## EXERCISE REQUIREMENTS
Using the records below, output the stretch that opens with the line containing "Ga2AlAs3 & P63mc, No." and closes with the line containing "W2MoS3Se3 & Cm, No.", exactly and including both lines, with nothing more.

(Collected data entries)
····················

Simulation summary

Within r2SCAN, an O atom (bonded to 3 Ga at 1.84 to 1.96 Å) in amorphous InGaZnO4 (defect-free, quenched sample 7) (remark: such values missed their lab check; a learned potential made the glass) is found to have a ¹⁷O C_Q of 4.83 MHz and an asymmetry parameter η of the electric field gradient tensor of 0.41. An O atom (bonded to 1 In and 2 Ga; 2.63 Å from the defect) at interstitial H (charge -1; as H on metal; nearest metals In at 1.8 Å, In at 1.9 Å, Ga at 2.7 Å, Ga at 3.2 Å and In at 3.4 Å) in amorphous In-Ga-Zn oxide (In:Ga:Zn = 2:2:1) was studied in LAK on r2SCAN geometries (remark: such values missed their lab check; a learned potential made the glass; usually not the lowest form at this charge), where its ¹⁷O C_Q equals 4.61 MHz. An O atom (bonded to 1 In, 1 Ga and 2 Zn; 2.48 Å from the defect) at interstitial H (charge -1; as H on metal; nearest metals Ga at 1.6 Å, Zn at 1.9 Å, Ga at 2.5 Å, Zn at 3.2 Å and Zn at 3.5 Å) in amorphous mixed oxide of indium, gallium and zinc in the atomic proportions 1:3:6 was studied in HSE06 on r2SCAN geometries (remark: such values missed their lab check; a learned potential made the glass; usually not the lowest form at this charge), where its ¹⁷O C_Q equals 3.55 MHz. Within LAK on r2SCAN geometries, an O atom (bonded to 1 In and 3 Zn; to 1 In and 4 Zn without the defect; 3.73 Å from the defect) at an O vacancy holding one H (charge +1; as H on metal; the missing O was bonded to 2 In and 1 Ga; nearest metals In at 2.1 Å, In at 2.4 Å, Zn at 2.6 Å, Ga at 2.7 Å and Zn at 3.1 Å) in amorphous mixed oxide of indium, gallium and zinc in the atomic proportions 2:1:1 (remark: such values missed their lab check; a learned potential made the glass) is found to have a ¹⁷O C_Q of 1.58 MHz. An O atom (bonded to 4 In; 3.74 Å from the defect) at an O vacancy holding two H (charge +2; as one H on metal and a hydroxyl; the missing O was bonded to 3 In; nearest metals In at 1.8 Å, In at 2.3 Å, In at 2.3 Å, In at 3.2 Å and In at 3.6 Å) in amorphous mixed oxide of indium, gallium and zinc in the atomic proportions 10:1:1 was studied in LAK on r2SCAN geometries (remark: such values missed their lab check; a learned potential made the glass), where its ¹⁷O C_Q equals 2.70 MHz. An O atom (bonded to 3 In and 1 Zn; 3.62 Å from the defect) at an O vacancy holding one H (charge -1; as H on metal; the missing O was bonded to 3 In; nearest metals In at 1.5 Å, In at 2.1 Å, In at 2.4 Å, Zn at 2.4 Å and In at 3.6 Å) in amorphous In-Zn oxide (In:Zn = 2:1) was studied in LAK on r2SCAN geometries (remark: such values missed their lab check; a learned potential made the glass; it may ionize in a larger cell; metals trap two of the electrons, and in HSE06 such forms are almost never as stable as charge +1; includes a lasting rearrangement of the glass), where its ¹⁷O C_Q equals 2.72 MHz. Within HSE06 on r2SCAN geometries, an O atom (bonded to 3 In and 1 Ga; 2.80 Å from the defect) at an O vacancy holding one H (charge +1; as H on metal; the missing O was bonded to 2 In, 1 Ga and 1 Zn; nearest metals In at 2.0 Å, In at 2.2 Å, Ga at 2.3 Å, Zn at 2.9 Å and Ga at 3.3 Å) in amorphous mixed oxide of indium, gallium and zinc in the atomic proportions 3:1:2 (remark: such values missed their lab check; a learned potential made the glass) is found to have a ¹⁷O C_Q of -2.75 MHz. An O atom (bonded to 1 In and 2 Zn; 3.73 Å from the defect) at an O vacancy holding one H (charge -1; as H on metal; the missing O was bonded to 1 In, 1 Ga and 1 Zn; nearest metals Ga at 1.8 Å, Zn at 2.0 Å, In at 2.5 Å, Zn at 3.0 Å and Zn at 3.3 Å) in amorphous mixed oxide of indium, gallium and zinc in the atomic proportions 2:1:2 was studied in r2SCAN (remark: such values missed their lab check; a learned potential made the glass; it may ionize in a larger cell; metals trap two of the electrons, and in HSE06 such forms are almost never as stable as charge +1; includes a lasting rearrangement of the glass), where its ¹⁷O C_Q equals 4.24 MHz and its asymmetry parameter η of the electric field gradient tensor equals 0.66.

According to HSEsol, an isolated sheet of CrGeTe3 has a CBM depth below vacuum of 4.28 eV.
According to PBE, an isolated sheet of ordered Hf0.5Zr0.5Se2 has a CBM depth below vacuum of 5.08 eV.
At the PBE level, an isolated sheet of CdBr2 (on the lattice of CdCl2) shows a CBM depth below vacuum of 3.82 eV.
At the PBEsol+D3(BJ) level, an isolated sheet of BN shows a CBM depth below vacuum of 1.49 eV.
At the TPSS level, a sheet of PbI2 (+2% biaxial strain in its plane) shows a CBM depth below vacuum of 4.01 eV.
According to WC, a sheet of TiSnS4 (on the lattice of ZrSnS4) has a CBM depth below vacuum of 6.40 eV.
According to RPBE, an isolated sheet of PtSe2 (-2% biaxial strain in its plane) has a CBM depth below vacuum of 4.18 eV.
According to r2SCAN+rVV10, an isolated sheet of Bi2As2SeTe2S3 (remark: doubtful) has a CBM depth below vacuum of 4.87 eV.
At the LDA level, an isolated sheet of WMoS2Se2 (+1.5% biaxial strain in its plane) shows a CBM depth below vacuum of 4.37 eV.
According to PBE+rVV10L, an isolated sheet of ordered TiCl1.5Br1.5 (+2% biaxial strain in its plane) (remark: doubtful) has a CBM depth below vacuum of 4.98 eV.
At the HSE06@PBE level, an isolated sheet of Sn3MgO4 (remark: doubtful) shows a CBM depth below vacuum of 2.52 eV.
At the PBEsol level, an isolated sheet of MoW3Se6Te2 (+2% uniaxial strain in its plane, at right angles to a shortest lattice vector) (remark: doubtful) shows a CBM depth below vacuum of 3.51 eV.
At the r2SCAN level, an isolated sheet of In2GaBi3S9 (remark: doubtful) shows a CBM depth below vacuum of 4.76 eV.
According to r2SCAN+rVV10, an isolated sheet of ordered PbS0.5Se0.5 (remark: doubtful) has a CBM depth below vacuum of 2.69 eV.
At the HSE06@PBE level, a sheet of SnPbSSe (+0.75% biaxial strain in its plane) (remark: doubtful) shows a CBM depth below vacuum of 2.63 eV.
At the PBE+D3(BJ) level, a sheet of Al4TeSe2S (+4% uniaxial strain in its plane, at right angles to a shortest lattice vector) (remark: doubtful) shows a CBM depth below vacuum of 3.86 eV.
At the LDA level, an isolated sheet of SnSSe (remark: doubtful) shows a CBM depth below vacuum of 5.58 eV.
According to PBEsol, an isolated sheet of MoSe2 (+0.5% biaxial strain in its plane) has a CBM depth below vacuum of 3.87 eV.
According to HSE06@PBE, a sheet of WSSe (remark: doubtful) has a CBM depth below vacuum of 2.87 eV.
According to PBE, an isolated sheet of GeSb2Se2Te2 (remark: doubtful) has a CBM depth below vacuum of 5.04 eV.
According to HSE06, a sheet of Sb4S3Se3 has a CBM depth below vacuum of 4.98 eV.
According to PBEsol, an isolated sheet of Pt4S5Te2Se (remark: doubtful) has a CBM depth below vacuum of 4.19 eV.
According to LDA, an isolated sheet of GeSb2Te4 (remark: doubtful) has a CBM depth below vacuum of 5.04 eV.
According to BLYP+D3, an isolated sheet of Sb2S3 (-1% biaxial strain in its plane) has a CBM depth below vacuum of 4.59 eV.
At the PBE+D3 level, an isolated sheet of H2ZnO2 (+2% biaxial strain in its plane) shows a CBM depth below vacuum of 1.28 eV.
At the r2SCAN level, an isolated sheet of VSSe (on the lattice of MoSSe) shows a CBM depth below vacuum of 5.46 eV.
According to HSE06, a sheet of Sn3GeS8 (+2% uniaxial strain along a shortest lattice vector) has a CBM depth below vacuum of 5.28 eV.
According to HSE06@PBE, an isolated sheet of Ga6Te3Se2S (remark: doubtful) has a CBM depth below vacuum of 3.81 eV.
According to PBE+D3(BJ), an isolated sheet of SnGeSeTe (+0.8% uniaxial strain in its plane, at right angles to a shortest lattice vector) (remark: doubtful) has a CBM depth below vacuum of 3.48 eV.
At the HSE06@PBE level, an isolated sheet of SnBiSbS4 (remark: doubtful) shows a CBM depth below vacuum of 5.13 eV.
At the PBE level, an isolated sheet of GeS (remark: doubtful: it relaxed to a cell whose proportions differ from the given one's by over 8%) shows a CBM depth below vacuum of 3.34 eV.
At the HSE06 level, an isolated sheet of PbSnO2 (-0.75% uniaxial strain along a shortest lattice vector) (remark: doubtful) shows a CBM depth below vacuum of 3.01 eV.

Crystal & Space group & System & Method & Remark & Result & experimental value \\
\hline
AuCd & P-6m2, No. 187 & - & TPSS & - & density of states within about 0.2 eV of the Fermi level 0.315 states/eV per atom & - \\
Cd2HgS2Te & P3m1, No. 156 & - & Stillinger-Weber (force field) & - & shear modulus (Hill average) 26.07 GPa; Young's modulus (Hill average) 67.20 GPa; elastic constant C11 85.53 GPa; elastic constant C12 32.86 GPa; elastic constant C13 35.47 GPa; elastic constant C33 101.0 GPa & - \\
InGa2P3 & P3m1, No. 156 & biaxially strained by -1.2% in the (11-20) plane & GFN1-xTB (tight binding) & - & lowest optical phonon at the zone centre (negative if imaginary) 48.50 cm⁻¹ & - \\
ordered Cd0.2Zn0.8S0.2Se0.8 & Imm2, No. 44 & - & PBEsol & - & energy of formation -0.62 eV/atom & - \\
In2GaP2Sb & P3m1, No. 156 & [0001], [11-20] shear strain component = +4.5% & PBE+D3(BJ) & - & computed band gap 0.00 eV & - \\
B1 NbC & - & biaxially strained by +1.6% in the (001) plane & PBE & - & volume 11.6 Å³/atom & unstrained NbC (Fm-3m): volume 11.16 Å³/atom (diffraction) \\
Pb4SnSe5 & I4/mmm & -1.6% uniaxial strain along [001] & PBE & - & volume 29.2 Å³/atom & - \\
MoFePt2 & Pmmm, No. 47 & - & EAM (force field) & - & shear modulus (Hill average) 58.75 GPa; Young's modulus (Hill average) 161.7 GPa; Poisson's ratio (Hill average) 0.376; longitudinal speed of sound in a polycrystal 4.337 km/s; transverse speed of sound in a polycrystal 1.930 km/s; elastic Debye temperature 267.4 K & - \\
CdI2 & - & 2D sheet & PBEsol & - & lattice constant a 4.220 Å; mean distance to the nearest neighbour 2.975 Å; height between the outermost atoms 3.416 Å & - \\
MgSiO3 & C2/m, No. 12 & uniaxially strained by +2.25% along [010], zero transverse strain & PBEsol & - & computed smallest direct gap 4.314 eV & unstrained MgSiO3 (enstatite, Pbca): band gap 8.8 eV (300 K, normal-incidence specular reflectance) \\
ilmenite-type CaSnO3 & - & -0.5% [0001] uniaxial strain & PET-OMAD-S (machine-learned potential) & - & volume 13.3 Å³/atom & unstrained CaSnO3 (R-3): volume 13.29 Å³/atom (diffraction) \\
Ta3NbO10 & Pm & - & LDA+U & - & mean electron mass 0.67 m_e & - \\
Na2ZnNbO4 & P-6m2, No. 187 & - & SevenNet-l3i5 (machine-learned potential) & - & elastic constant C44 24.16 GPa; Poisson's ratio (Hill average) 0.386 & - \\
CrN & P-6m2 & - & PBEsol & - & lowest optical phonon at the zone centre (negative if imaginary) 597.2 cm⁻¹ & - \\
high quartz (SiO2) & - & +3% [1-100] uniaxial strain & non-SCC DFTB (tight binding) & - & energy relative to the unstrained cell 4.572 meV/atom; uniaxial stress, positive in tension 3.862 GPa & - \\
Ba2FeNbO6 & P4/mmm, No. 123 & biaxially strained by +1.6% in the (110) plane & LAK & - & density of states within about 0.2 eV of the Fermi level 0.100 states/eV per atom; spin polarisation near the Fermi level -42.38 %; largest spin moment on one atom 4.089 μB & - \\
FeSi-type MnSi & - & biaxially strained by +0.5% in the (001) plane & PBEsol & - & density of states within about 0.2 eV of the Fermi level 0.662 states/eV per atom; spin polarisation near the Fermi level -47.82 %; largest spin moment on one atom 1.028 μB & unstrained MnSi (cubic B20, P213): ordered moment 0.4 μB (for Mn, helimagnetic ordered state) \\
Ga2AlAs3 & P63mc, No. 186 & - & PBE+D3(BJ) & - & mean electron mass 0.05 m_e & - \\
cubic ZnSe & - & - & SevenNet-l3i5 (machine-learned potential) & - & volume 23.6 Å³/atom & volume 22.55 Å³/atom (diffraction) \\
InGaAl4P6 & C222, No. 21 & -0.75% [010] uniaxial strain & GLLB-SC & - & computed smallest direct gap 2.784 eV & - \\
BaPbHfZrO6 & I-4 & - & PBEsol & - & volume 14.2 Å³/atom & - \\
ordered Zr0.5Ti0.5GeSi & P2, No. 3 & biaxially strained by -0.5% in the (001) plane & MACE-MPA-0 (machine-learned potential) & - & energy relative to the unstrained cell 0.631 meV/atom; mean in-plane stress, positive in tension -1.267 GPa & - \\
In & I4/mmm, No. 139 & biaxially strained by +1.2% in the (001) plane & PBE+D3(BJ) & doubtful & energy relative to the unstrained cell 1.018 meV/atom & - \\
InBi & R-3m & - & r²SCAN & doubtful: it includes the strain energy of another functional's geometry & energy relative to the P4/nmm structure 137.5 meV/atom & - \\
ordered Sn0.125Ge0.875S0.25Se0.75 & Pm, No. 6 & biaxially strained by +1.6% in the (001) plane & GLLB-SC & - & hole mass (harmonic mean over directions) 0.647 m_e & - \\
ordered Sn0.5Ge0.5S2 & P-3m1, No. 164 & at the lattice parameters of SnGeSe4 & r²SCAN+rVV10 & - & computed band gap 0.82 eV & - \\
Zr2Ti2Ge3Si5 & C2 & - & PET-OMat-S (machine-learned potential) & - & bulk modulus 118 GPa & - \\
RuIr & P4/mmm, No. 123 & - & PBEsol & - & lowest optical phonon at the zone centre (negative if imaginary) 155.9 cm⁻¹ & - \\
LiNbSe3 & R-3c, No. 167 & pressure: 2 GPa & r²SCAN & - & change in volume -2.851 % & - \\
W2MoS3Se3 & Cm, No. 8 & biaxially strained by +0.8% in the (001) plane & optB88-vdW & - & computed band gap 1.01 eV & - \\
ordered InTe0.5Se0.5 & - & 2D sheet, in-plane strain: +1.5%, biaxial & SevenNet-0 (machine-learned potential) & - & energy relative to the unstrained cell 2.796 meV/atom; mean in-plane stress, positive in tension 0.745 N/m & - \\
ilmenite-type GeMnO3 & R-3 & - & LDA & not the ground state & volume 10.2 Å³/atom & GeMnO3 (Pbca): volume 12.20 Å³/atom (diffraction) \\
{"compound": "calcium metagermanate wollastonite", "method": "AM05", "remark": "doubtful: it includes the strain energy of another functional's geometry", "enthalpy of formation [eV atom⁻¹]": -2.35, "experimental value": "formation enthalpy = -1285.3 kJ/mol (triclinic, 298 K)"}
{"compound": "orthorhombic In2O3Ti", "space_group": "Pnma, No. 62", "method": "vdW-DF-cx", "remark": "doubtful: it includes the strain energy of another functional's geometry", "enthalpy of formation [eV atom⁻¹]": -2.06}
{"compound": "tetragonal CuO2Zn", "space_group": "P4/mmm, No. 123", "method": "RPA@r2SCAN", "remark": "doubtful: it includes the strain energy of another functional's geometry", "formation energy referenced to the Fm-3m phases of ZnO and CuO [meV/atom]": 16.41}
{"compound": "monoclinic ordered In0.375Al0.625P0.75Sb0.25", "space_group": "Cm, No. 8", "system": "neutral Al vacancy (site 5 of 5), relative to the pure elements, supercell of 48 atoms", "method": "MS1", "remark": "doubtful: it includes the strain energy of another functional's geometry", "E_form [eV]": 4.88}
{"compound": "trigonal Hf2InNi4Zn", "space_group": "P-3m1, No. 164", "method": "PBEsol", "bulk elastic modulus [GPa]": 162}
{"compound": "orthorhombic CaMgPd(010)", "space_group": "Pnma, No. 62", "system": "film thickness 8.6 Å", "method": "r²SCAN", "remark": "doubtful", "density of electronic states g(E) within roughly 0.2 eV on either side of the Fermi level [states/eV per atom]": 0.453}
{"compound": "As2BeK2Rb2", "system": "(11-20) thin film, around 8 Å in thickness, indices relative to the ordered structure's axes, outermost Be exchanged for Zn", "method": "HISS", "calculated bandgap [eV]": 0.92}
{"compound": "Ag3Au8", "system": "(100) thin film, thickness ≈ 13 Å, indexed as {510} in the underlying cubic cell, Hg substituted for the outermost Au", "method": "PBEsol", "density of electronic states g(E) within roughly 0.2 eV on either side of the Fermi level [states/eV per atom]": 0.268}
{"compound": "trigonal Ga2MnRh3(11-20)", "space_group": "P-3m1, No. 164", "system": "film thickness 4.2 Å", "method": "HSE06", "density of electronic states g(E) within roughly 0.2 eV on either side of the Fermi level [states/eV per atom]": 0.341, "spin polarization near the Fermi level [%]": -16.45, "largest local spin magnetic moment μ_spin [Bohr magnetons]": 4.294}
{"compound": "tetragonal B2Mo2V", "space_group": "P4/mbm, No. 127", "method": "r²SCAN", "volume [Å^3/atom]": 10.8}
{"compound": "monoclinic IrPSb(010)", "space_group": "P21/c, No. 14", "system": "film thickness 12.3 Å", "method": "LDA", "calculated lowest direct band-gap energy E_dir [eV]": 0.359}
{"compound": "CoGa2Al6", "space_group": "Immm", "system": "(010) surface, 11.9 Å film", "method": "HSE06", "density of electronic states g(E) within roughly 0.2 eV on either side of the Fermi level [states/eV per atom]": 0.314}
{"compound": "Sr2SnO4", "space_group": "Cmce", "system": "W substituting for Sn, 1 in 4", "method": "AM05", "M_tot per cell [Bohr magnetons]": 1.945, "largest local spin magnetic moment μ_spin [Bohr magnetons]": 1.441}
{"compound": "triclinic Ge6SSe4Te", "space_group": "P1, No. 1", "system": "neutral Ge vacancy (site 4 of 6), relative to the pure elements, supercell of 24 atoms", "method": "r²SCAN", "remark": "doubtful: it includes the strain energy of another functional's geometry", "E_form [eV]": -0.08}
{"compound": "trigonal CHf2N4(11-20)", "space_group": "P-3m1, No. 164", "system": "film thickness 8.8 Å", "method": "HISS+SOC", "VBM depth below vacuum [eV]": 5.96}
{"compound": "trigonal C6Hf4NbTi", "space_group": "P3m1, No. 156", "system": "neutral C vacancy (site 4 of 6), supercell of 48 atoms", "method": "PBEsol", "density of electronic states g(E) within roughly 0.4 eV on either side of the Fermi level [states/eV per atom]": 0.227}
{"compound": "hexagonal AgAl3Ge2Sc3(10-10)", "space_group": "P-62m, No. 189", "system": "film thickness 5.8 Å", "method": "r2SCAN+D3(BJ)", "γ_surf [J/m²]": 1.46}
{"compound": "AsRu6Ti5", "system": "(001) thin film, around 13 Å in thickness, indices relative to the ordered structure's axes, outermost Ti exchanged for Hf", "method": "PBEsol+DMFT", "max. long-lived d moment (PM state) [Bohr magnetons]": 0.064, "maximum equal-time d-shell moment [Bohr magnetons]": 1.540, "quasiparticle mass renormalization": 1.077}
{"compound": "monoclinic AsCuFr", "space_group": "C2/m, No. 12", "method": "r2SCAN+SOC", "density of electronic states g(E) within roughly 0.2 eV on either side of the Fermi level [states/eV per atom]": 0.618}
{"compound": "alpha-rubidium telluride(110)", "space_group": "Pnma, No. 62", "system": "film thickness 9.4 Å", "method": "PET-OMat-S (machine-learned potential)", "γ_surf [J/m²]": 0.16}
{"compound": "Li2FeSiO4", "space_group": "Pmn21", "system": "Cr substituting for Fe, 1 in 4", "method": "r2SCAN+rVV10", "substitution energy E_sub [eV]": -0.43}
{"compound": "VIr2Al8", "space_group": "Immm", "method": "PBEsol", "lowest zone-center optical phonon frequency (negative if imaginary) [cm⁻¹]": 108.7}
{"compound": "orthorhombic lanthanum tantalate", "system": "substitutional Te on the Ta site, 12.5% Te-doped", "method": "PBEsol", "M_tot per cell [Bohr magnetons]": 1, "largest local spin magnetic moment μ_spin [Bohr magnetons]": 0.141}
{"compound": "monoclinic ordered AlP0.8As0.2(010)", "space_group": "Cm, No. 8", "system": "film thickness 7.8 Å", "method": "HSE06", "electron affinity χ [eV]": 4.15}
Calculated properties

LAK on r2SCAN geometries gives a Ga atom (neighbours O at 1.85, 1.87 and 1.89 Å; nearest metal Zn at 2.89 Å; 1.78 Å from the defect) with the most spin in its sphere at an O vacancy holding one H (charge 0; as H on metal; the missing O was bonded to 3 In and 1 Ga; nearest metals Zn at 1.7 Å, Ga at 1.8 Å, In at 2.5 Å, Zn at 2.9 Å and Zn at 3.5 Å) in amorphous InGaZnO_x (In/Ga/Zn molar ratio 3/1/2) (remark: a learned potential made the glass; this form is never the stable one in HSE06) a spin-up minus spin-down s-electron count in the atomic PAW sphere of 0.082 electrons, a np↑ − np↓ within the atomic PAW sphere of 0.092 electrons and a d-orbital spin population in the atom's PAW sphere of 0.010 electrons.
r2SCAN predicts that an O atom (bonded to 1 In and 2 Ga; 2.71 Å from the defect) at interstitial H (charge -1; as a hydroxyl; nearest metals Zn at 2.3 Å, Ga at 2.3 Å, In at 2.6 Å, In at 2.8 Å and In at 2.8 Å) in amorphous InGaZnO4 of low density (4.75 g/cm³) (remark: such values missed their lab check; a learned potential made the glass; it may ionize in a larger cell; metals trap two of the electrons, and in HSE06 such forms are almost never as stable as charge +1; includes a lasting rearrangement of the glass) has a nuclear quadrupole coupling constant C_Q of ¹⁷O of 5.43 MHz and an electric-field-gradient (EFG) asymmetry η of 0.48.
HSE06 on r2SCAN geometries predicts that an O atom (bonded to 1 In and 2 Ga; 3.94 Å from the defect) at an O vacancy holding two H (charge +2; as one H on metal and a hydroxyl; the missing O was bonded to 1 Ga and 3 Zn; nearest metals Zn at 1.8 Å, Zn at 1.9 Å, Zn at 2.1 Å, Ga at 2.4 Å and In at 3.4 Å) in amorphous InGaZnO_x (In/Ga/Zn molar ratio 1/2/1) (remark: such values missed their lab check; a learned potential made the glass) has a nuclear quadrupole coupling constant C_Q of ¹⁷O of 6.63 MHz.
RPBE//rev-vdW-DF2 gives the reaction AlH(hfac)* → Al(hfac)* + H* on Al-terminated θ-CuAl2(001) (hfac: hexafluoroacetylacetonate) (remark: the saddle has no imaginary mode on a rigid slab) an intrinsic activation energy of the surface step, from the adsorbed reactant of 0.81 eV.
transition-state theory on RPBE//r2SCAN+rVV10 gives the etch step (*O)2SiF2 + H2O(g) → (*O)SiF2(OH) + *OH (H2O breaking the Si-O back bond; once the site has reacted with 1 HF) on amorphous SiO2 with 1.4 free OH per nm² (at the Si that starts bonded to F at 1.58, F at 1.58, O at 1.59 and O at 1.60 Å, whose 1.60 Å bond breaks, 1.45 nm² cell) (remark: r2SCAN+rVV10 missed its lab check on barriers; one patch of a glass that a learned potential made; one site of one small amorphous model; the surface is metastable, as it has a lower form) a log10 of the forward rate per vacant site (s⁻¹) from the gas at a reactant partial pressure of 1 Torr and 25 °C of -16.2, a log10 of the forward rate per vacant site (s⁻¹) from the gas at a reactant partial pressure of 1 Torr and 250 °C of -8.4 and a log10 of the forward rate per vacant site (s⁻¹) from the gas at a reactant partial pressure of 1 Torr and 600 °C of -4.1.
transition-state theory on r2SCAN+rVV10 predicts that the reaction Si-Si + H2O → Si-OH + H-Si of one molecule with one Si-Si bond in hydrogenated amorphous silicon carbide (SiC:H) with 42% H (modelled as Si40C44H60) (at one 2.41 Å bond picked as typical, with the attacked Si bonded to 3 C and 1 Si, and the leaving Si to 3 C and 1 Si at angles of 100°, 104° and 118° to the bond) (remark: not checked against measurements; the glass is a bond-switching model; the highest of 2 saddles; no tunnelling or back reaction) has a common logarithm of the preexponential factor A in s⁻¹ (T = 25 °C, zero-point contribution included) of 13.6, a log10 of the rate constant in s⁻¹ from the pre-reaction complex at 400 °C of -7.0, a reaction rate per bond at 400 °C in equilibrium with a gas reservoir at 1 bar (log10 of the value in s⁻¹) of -14.0, a common logarithm of the preexponential factor A in s⁻¹ (T = 400 °C, zero-point contribution included) of 12.4, a log10 of the rate constant in s⁻¹ from the pre-reaction complex at 900 °C of 0.9 and a reaction rate per bond at 900 °C in equilibrium with a gas reservoir at 1 bar (log10 of the value in s⁻¹) of -5.8.
r2SCAN+rVV10 predicts that a substrate-free ZrO2 film 6 cation layers thick, cut parallel to the (010) plane of the monoclinic P21/c crystal (1 HF(ads) per side per cell, cell area 27 Å²) (remark: not checked against measurements) has a γ_surf (mean of both faces, relative to the crystal and free HF at 0 K) of 0.43 J/m^2, an excess energy over the bulk monoclinic (P21/c) polymorph and free HF molecules at 0 K of 119.7 meV per cation and a [E(slab + n HF) − E(bare slab) − n E(HF)]/n of -1.961 eV.
r2SCAN+rVV10 predicts that an inhibitor layer of ethanethiol (bound by EtSH → C2H5S* + ½ H2) on clean Ru(0001) surface (1.57 nm² surface unit cell) (remark: this method missed its lab check on layers' densities and losses) has a reaction energy per newly adsorbed molecule as the surface density rises from 0 to 0.6 molecules/nm² of -2.73 eV, a reaction energy per newly adsorbed molecule as the surface density rises from 0.6 to 1.3 molecules/nm² of -2.64 eV, a reaction energy per newly adsorbed molecule as the surface density rises from 1.3 to 1.9 molecules/nm² of -2.56 eV, a reaction energy per newly adsorbed molecule as the surface density rises from 1.9 to 2.5 molecules/nm² of -2.48 eV, a reaction energy per newly adsorbed molecule as the surface density rises from 2.5 to 3.8 molecules/nm² of -2.39 eV and a reaction energy per newly adsorbed molecule as the surface density rises from 3.8 to 4.4 molecules/nm² of -2.29 eV.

····················

## RESULT BELOW
Ga2AlAs3 & P63mc, No. 186 & - & PBE+D3(BJ) & - & mean electron mass 0.05 m_e & - \\
cubic ZnSe & - & - & SevenNet-l3i5 (machine-learned potential) & - & volume 23.6 Å³/atom & volume 22.55 Å³/atom (diffraction) \\
InGaAl4P6 & C222, No. 21 & -0.75% [010] uniaxial strain & GLLB-SC & - & computed smallest direct gap 2.784 eV & - \\
BaPbHfZrO6 & I-4 & - & PBEsol & - & volume 14.2 Å³/atom & - \\
ordered Zr0.5Ti0.5GeSi & P2, No. 3 & biaxially strained by -0.5% in the (001) plane & MACE-MPA-0 (machine-learned potential) & - & energy relative to the unstrained cell 0.631 meV/atom; mean in-plane stress, positive in tension -1.267 GPa & - \\
In & I4/mmm, No. 139 & biaxially strained by +1.2% in the (001) plane & PBE+D3(BJ) & doubtful & energy relative to the unstrained cell 1.018 meV/atom & - \\
InBi & R-3m & - & r²SCAN & doubtful: it includes the strain energy of another functional's geometry & energy relative to the P4/nmm structure 137.5 meV/atom & - \\
ordered Sn0.125Ge0.875S0.25Se0.75 & Pm, No. 6 & biaxially strained by +1.6% in the (001) plane & GLLB-SC & - & hole mass (harmonic mean over directions) 0.647 m_e & - \\
ordered Sn0.5Ge0.5S2 & P-3m1, No. 164 & at the lattice parameters of SnGeSe4 & r²SCAN+rVV10 & - & computed band gap 0.82 eV & - \\
Zr2Ti2Ge3Si5 & C2 & - & PET-OMat-S (machine-learned potential) & - & bulk modulus 118 GPa & - \\
RuIr & P4/mmm, No. 123 & - & PBEsol & - & lowest optical phonon at the zone centre (negative if imaginary) 155.9 cm⁻¹ & - \\
LiNbSe3 & R-3c, No. 167 & pressure: 2 GPa & r²SCAN & - & change in volume -2.851 % & - \\
W2MoS3Se3 & Cm, No. 8 & biaxially strained by +0.8% in the (001) plane & optB88-vdW & - & computed band gap 1.01 eV & - \\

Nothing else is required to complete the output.